Exercise requirements:
Using the listing below, retype exactly the lines starting at the one with "At the DFT (LDA)" and ending at the one with "At the PW91", and include both.

Data excerpts:
= = = =
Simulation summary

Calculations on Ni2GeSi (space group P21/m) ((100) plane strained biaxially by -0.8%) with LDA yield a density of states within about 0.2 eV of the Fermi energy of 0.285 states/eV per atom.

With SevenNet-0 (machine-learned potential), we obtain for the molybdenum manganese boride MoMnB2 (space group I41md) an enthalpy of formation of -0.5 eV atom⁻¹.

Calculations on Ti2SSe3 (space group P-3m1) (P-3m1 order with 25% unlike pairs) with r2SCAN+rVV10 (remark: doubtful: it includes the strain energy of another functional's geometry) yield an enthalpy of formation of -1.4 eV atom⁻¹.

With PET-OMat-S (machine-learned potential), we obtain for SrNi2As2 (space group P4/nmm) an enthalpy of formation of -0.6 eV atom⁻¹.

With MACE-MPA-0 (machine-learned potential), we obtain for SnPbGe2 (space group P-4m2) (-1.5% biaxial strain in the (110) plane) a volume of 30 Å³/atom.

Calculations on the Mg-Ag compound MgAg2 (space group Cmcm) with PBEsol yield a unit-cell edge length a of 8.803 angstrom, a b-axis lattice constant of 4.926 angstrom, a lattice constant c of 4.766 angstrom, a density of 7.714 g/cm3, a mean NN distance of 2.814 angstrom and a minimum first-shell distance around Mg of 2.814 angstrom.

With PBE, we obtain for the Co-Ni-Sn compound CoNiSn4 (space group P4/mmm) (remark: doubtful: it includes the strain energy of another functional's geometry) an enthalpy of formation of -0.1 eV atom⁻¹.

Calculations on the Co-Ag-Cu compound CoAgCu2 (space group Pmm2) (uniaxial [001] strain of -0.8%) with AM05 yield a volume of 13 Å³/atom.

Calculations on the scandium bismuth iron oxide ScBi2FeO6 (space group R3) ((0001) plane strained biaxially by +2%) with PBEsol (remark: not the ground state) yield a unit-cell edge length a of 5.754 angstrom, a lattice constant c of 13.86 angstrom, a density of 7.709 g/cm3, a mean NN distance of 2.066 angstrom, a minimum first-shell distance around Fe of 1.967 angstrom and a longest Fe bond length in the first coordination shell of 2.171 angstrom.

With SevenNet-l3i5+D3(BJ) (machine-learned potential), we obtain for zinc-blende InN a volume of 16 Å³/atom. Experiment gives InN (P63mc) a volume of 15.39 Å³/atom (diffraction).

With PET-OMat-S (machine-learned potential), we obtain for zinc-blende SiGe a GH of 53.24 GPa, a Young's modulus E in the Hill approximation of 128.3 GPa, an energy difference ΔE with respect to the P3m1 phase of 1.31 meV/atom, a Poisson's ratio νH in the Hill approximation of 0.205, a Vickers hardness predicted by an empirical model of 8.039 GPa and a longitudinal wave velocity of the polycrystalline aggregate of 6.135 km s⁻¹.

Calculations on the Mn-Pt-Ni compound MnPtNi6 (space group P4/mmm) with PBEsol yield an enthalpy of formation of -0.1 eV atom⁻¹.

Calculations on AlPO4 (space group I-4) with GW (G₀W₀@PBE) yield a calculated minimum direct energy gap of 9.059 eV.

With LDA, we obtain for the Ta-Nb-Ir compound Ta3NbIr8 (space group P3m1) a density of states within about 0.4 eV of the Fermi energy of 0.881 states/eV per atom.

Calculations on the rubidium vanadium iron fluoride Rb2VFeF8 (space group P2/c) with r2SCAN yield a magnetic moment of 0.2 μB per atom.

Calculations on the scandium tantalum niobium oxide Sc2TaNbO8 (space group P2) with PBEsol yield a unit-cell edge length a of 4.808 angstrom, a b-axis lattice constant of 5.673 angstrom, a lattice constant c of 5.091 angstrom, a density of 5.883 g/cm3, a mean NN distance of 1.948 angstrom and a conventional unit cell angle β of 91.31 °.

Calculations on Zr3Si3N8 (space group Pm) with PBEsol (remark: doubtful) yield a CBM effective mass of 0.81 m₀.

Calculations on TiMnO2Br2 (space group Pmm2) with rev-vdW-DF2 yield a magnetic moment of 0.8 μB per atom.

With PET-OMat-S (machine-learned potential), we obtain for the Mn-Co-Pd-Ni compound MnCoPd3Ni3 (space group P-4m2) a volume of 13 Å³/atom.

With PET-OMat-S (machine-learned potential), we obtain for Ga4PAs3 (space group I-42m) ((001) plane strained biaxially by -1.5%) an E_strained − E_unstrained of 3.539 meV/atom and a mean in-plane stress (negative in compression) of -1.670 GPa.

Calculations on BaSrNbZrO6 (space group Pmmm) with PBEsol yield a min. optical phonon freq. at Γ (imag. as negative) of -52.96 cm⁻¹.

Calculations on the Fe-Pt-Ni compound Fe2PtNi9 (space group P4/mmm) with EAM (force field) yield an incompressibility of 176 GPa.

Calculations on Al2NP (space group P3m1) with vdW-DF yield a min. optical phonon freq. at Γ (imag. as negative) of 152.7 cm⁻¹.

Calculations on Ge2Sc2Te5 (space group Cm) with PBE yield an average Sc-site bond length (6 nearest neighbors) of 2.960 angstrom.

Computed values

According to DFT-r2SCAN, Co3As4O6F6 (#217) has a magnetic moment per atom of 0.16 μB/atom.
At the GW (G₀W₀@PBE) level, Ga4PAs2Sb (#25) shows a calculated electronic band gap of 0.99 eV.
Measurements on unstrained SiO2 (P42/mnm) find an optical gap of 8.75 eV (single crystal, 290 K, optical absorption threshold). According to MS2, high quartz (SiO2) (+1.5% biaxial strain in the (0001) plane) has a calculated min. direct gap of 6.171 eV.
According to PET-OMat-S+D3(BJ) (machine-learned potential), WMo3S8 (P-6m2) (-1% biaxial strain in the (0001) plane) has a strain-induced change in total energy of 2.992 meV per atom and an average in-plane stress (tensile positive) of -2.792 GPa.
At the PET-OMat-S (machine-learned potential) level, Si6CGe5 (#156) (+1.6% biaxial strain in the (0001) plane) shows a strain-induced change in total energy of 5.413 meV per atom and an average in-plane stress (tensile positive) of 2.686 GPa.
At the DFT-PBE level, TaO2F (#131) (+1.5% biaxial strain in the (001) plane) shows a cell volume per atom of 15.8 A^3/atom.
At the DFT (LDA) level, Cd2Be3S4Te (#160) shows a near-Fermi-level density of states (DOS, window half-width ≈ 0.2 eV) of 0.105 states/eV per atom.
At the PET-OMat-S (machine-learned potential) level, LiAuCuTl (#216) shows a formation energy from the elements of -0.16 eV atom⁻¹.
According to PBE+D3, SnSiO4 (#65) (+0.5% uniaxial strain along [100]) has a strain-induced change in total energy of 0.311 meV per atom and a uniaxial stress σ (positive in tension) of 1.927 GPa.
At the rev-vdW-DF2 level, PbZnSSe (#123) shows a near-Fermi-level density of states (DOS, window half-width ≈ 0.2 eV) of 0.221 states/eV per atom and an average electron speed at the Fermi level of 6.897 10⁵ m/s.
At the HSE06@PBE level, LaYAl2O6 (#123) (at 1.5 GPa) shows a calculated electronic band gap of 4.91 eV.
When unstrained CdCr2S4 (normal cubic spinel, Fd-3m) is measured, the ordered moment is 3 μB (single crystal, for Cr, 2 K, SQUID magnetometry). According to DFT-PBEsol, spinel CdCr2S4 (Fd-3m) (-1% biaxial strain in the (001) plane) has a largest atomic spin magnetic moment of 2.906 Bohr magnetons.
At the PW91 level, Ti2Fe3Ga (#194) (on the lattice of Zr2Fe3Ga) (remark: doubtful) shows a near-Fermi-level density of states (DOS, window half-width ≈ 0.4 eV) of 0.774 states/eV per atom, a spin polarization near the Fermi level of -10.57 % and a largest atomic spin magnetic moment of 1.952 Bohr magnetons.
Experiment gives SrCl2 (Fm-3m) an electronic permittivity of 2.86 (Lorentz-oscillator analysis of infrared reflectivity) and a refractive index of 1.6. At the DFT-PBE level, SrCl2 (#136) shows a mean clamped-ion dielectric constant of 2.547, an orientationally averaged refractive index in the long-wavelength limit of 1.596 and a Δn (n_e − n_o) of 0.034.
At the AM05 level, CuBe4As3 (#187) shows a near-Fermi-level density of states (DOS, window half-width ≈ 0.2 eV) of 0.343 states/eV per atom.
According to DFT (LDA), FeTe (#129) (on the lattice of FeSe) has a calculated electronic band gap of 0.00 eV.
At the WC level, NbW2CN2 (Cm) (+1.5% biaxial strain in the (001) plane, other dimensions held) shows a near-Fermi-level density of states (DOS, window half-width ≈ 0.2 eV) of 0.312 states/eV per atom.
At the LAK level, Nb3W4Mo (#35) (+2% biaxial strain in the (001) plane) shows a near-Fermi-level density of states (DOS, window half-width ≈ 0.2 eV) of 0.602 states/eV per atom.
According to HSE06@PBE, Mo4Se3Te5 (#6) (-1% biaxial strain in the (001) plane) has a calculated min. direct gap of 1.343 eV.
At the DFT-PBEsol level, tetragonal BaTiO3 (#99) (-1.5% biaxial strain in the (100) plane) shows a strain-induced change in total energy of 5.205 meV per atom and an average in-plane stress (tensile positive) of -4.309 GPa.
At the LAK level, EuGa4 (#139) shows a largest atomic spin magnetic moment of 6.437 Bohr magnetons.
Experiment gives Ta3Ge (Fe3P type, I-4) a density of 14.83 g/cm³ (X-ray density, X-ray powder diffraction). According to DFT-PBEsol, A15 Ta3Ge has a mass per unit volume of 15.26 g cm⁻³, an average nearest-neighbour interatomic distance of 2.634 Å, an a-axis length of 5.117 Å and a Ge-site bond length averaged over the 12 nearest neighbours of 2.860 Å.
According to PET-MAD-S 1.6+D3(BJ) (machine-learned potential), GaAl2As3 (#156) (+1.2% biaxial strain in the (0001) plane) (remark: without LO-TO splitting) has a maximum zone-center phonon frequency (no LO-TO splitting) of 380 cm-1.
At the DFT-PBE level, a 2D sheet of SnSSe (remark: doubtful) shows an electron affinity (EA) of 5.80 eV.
= = = =
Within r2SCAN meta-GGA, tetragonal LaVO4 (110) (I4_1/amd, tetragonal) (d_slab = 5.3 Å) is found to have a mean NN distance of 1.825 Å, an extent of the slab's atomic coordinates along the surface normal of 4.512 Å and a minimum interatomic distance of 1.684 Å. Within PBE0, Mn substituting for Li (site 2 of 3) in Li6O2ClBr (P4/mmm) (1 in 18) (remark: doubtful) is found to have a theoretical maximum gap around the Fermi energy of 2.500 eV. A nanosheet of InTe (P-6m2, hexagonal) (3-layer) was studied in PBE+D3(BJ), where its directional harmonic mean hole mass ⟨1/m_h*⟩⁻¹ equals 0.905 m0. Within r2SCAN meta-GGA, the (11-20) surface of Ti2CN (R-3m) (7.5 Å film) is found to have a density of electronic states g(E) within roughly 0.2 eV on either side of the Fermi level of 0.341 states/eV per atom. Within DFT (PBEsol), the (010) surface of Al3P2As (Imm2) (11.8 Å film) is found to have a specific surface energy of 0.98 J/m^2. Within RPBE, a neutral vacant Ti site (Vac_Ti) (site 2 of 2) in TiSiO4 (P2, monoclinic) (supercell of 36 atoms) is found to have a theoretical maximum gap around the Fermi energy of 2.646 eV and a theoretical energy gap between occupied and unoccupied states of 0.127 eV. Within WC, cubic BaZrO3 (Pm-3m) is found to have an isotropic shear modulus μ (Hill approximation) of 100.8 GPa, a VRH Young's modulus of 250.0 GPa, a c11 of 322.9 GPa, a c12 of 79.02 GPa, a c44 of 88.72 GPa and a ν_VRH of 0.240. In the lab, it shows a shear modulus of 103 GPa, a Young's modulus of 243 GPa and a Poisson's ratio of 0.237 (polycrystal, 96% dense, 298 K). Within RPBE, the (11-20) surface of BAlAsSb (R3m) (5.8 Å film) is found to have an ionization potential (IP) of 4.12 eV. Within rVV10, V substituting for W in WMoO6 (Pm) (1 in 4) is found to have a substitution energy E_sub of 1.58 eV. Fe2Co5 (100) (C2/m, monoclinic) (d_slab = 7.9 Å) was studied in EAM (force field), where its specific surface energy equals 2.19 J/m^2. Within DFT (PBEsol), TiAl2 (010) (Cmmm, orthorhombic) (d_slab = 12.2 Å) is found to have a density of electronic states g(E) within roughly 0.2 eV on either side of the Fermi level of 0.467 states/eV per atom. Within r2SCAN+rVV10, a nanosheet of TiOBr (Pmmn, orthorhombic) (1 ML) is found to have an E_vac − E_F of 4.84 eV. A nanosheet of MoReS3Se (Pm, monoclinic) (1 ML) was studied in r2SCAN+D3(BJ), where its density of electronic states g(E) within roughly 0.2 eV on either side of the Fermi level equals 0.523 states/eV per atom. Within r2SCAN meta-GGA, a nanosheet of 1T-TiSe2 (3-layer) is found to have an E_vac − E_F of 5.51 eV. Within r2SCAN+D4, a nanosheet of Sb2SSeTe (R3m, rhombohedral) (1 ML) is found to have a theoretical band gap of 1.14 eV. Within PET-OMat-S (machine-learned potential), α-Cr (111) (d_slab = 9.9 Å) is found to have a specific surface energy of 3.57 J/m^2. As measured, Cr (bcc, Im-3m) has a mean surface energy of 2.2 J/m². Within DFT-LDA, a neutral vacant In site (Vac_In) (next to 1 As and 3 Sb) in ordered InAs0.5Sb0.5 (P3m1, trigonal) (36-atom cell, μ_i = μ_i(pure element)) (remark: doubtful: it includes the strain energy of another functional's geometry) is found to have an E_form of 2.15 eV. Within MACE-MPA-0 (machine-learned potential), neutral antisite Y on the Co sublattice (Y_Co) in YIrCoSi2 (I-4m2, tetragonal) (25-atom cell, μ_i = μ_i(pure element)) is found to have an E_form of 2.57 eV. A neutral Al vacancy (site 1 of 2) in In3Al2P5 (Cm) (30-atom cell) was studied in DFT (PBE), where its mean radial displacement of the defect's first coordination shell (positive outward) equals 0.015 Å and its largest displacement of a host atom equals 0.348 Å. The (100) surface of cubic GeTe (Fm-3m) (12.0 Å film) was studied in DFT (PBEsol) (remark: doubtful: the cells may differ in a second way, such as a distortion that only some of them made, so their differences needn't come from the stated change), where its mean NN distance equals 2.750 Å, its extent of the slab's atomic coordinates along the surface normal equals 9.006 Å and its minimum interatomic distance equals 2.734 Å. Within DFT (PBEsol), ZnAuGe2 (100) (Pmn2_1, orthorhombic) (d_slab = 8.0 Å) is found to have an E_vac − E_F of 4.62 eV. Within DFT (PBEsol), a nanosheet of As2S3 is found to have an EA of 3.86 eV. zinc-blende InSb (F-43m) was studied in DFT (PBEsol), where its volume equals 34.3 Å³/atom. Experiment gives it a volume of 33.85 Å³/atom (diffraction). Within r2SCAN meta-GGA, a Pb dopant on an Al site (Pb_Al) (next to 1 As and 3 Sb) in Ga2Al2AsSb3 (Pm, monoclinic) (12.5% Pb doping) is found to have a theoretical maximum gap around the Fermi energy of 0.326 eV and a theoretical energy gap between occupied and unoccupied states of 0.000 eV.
= = = =
Solution:
At the DFT (LDA) level, Cd2Be3S4Te (#160) shows a near-Fermi-level density of states (DOS, window half-width ≈ 0.2 eV) of 0.105 states/eV per atom.
At the PET-OMat-S (machine-learned potential) level, LiAuCuTl (#216) shows a formation energy from the elements of -0.16 eV atom⁻¹.
According to PBE+D3, SnSiO4 (#65) (+0.5% uniaxial strain along [100]) has a strain-induced change in total energy of 0.311 meV per atom and a uniaxial stress σ (positive in tension) of 1.927 GPa.
At the rev-vdW-DF2 level, PbZnSSe (#123) shows a near-Fermi-level density of states (DOS, window half-width ≈ 0.2 eV) of 0.221 states/eV per atom and an average electron speed at the Fermi level of 6.897 10⁵ m/s.
At the HSE06@PBE level, LaYAl2O6 (#123) (at 1.5 GPa) shows a calculated electronic band gap of 4.91 eV.
When unstrained CdCr2S4 (normal cubic spinel, Fd-3m) is measured, the ordered moment is 3 μB (single crystal, for Cr, 2 K, SQUID magnetometry). According to DFT-PBEsol, spinel CdCr2S4 (Fd-3m) (-1% biaxial strain in the (001) plane) has a largest atomic spin magnetic moment of 2.906 Bohr magnetons.
At the PW91 level, Ti2Fe3Ga (#194) (on the lattice of Zr2Fe3Ga) (remark: doubtful) shows a near-Fermi-level density of states (DOS, window half-width ≈ 0.4 eV) of 0.774 states/eV per atom, a spin polarization near the Fermi level of -10.57 % and a largest atomic spin magnetic moment of 1.952 Bohr magnetons.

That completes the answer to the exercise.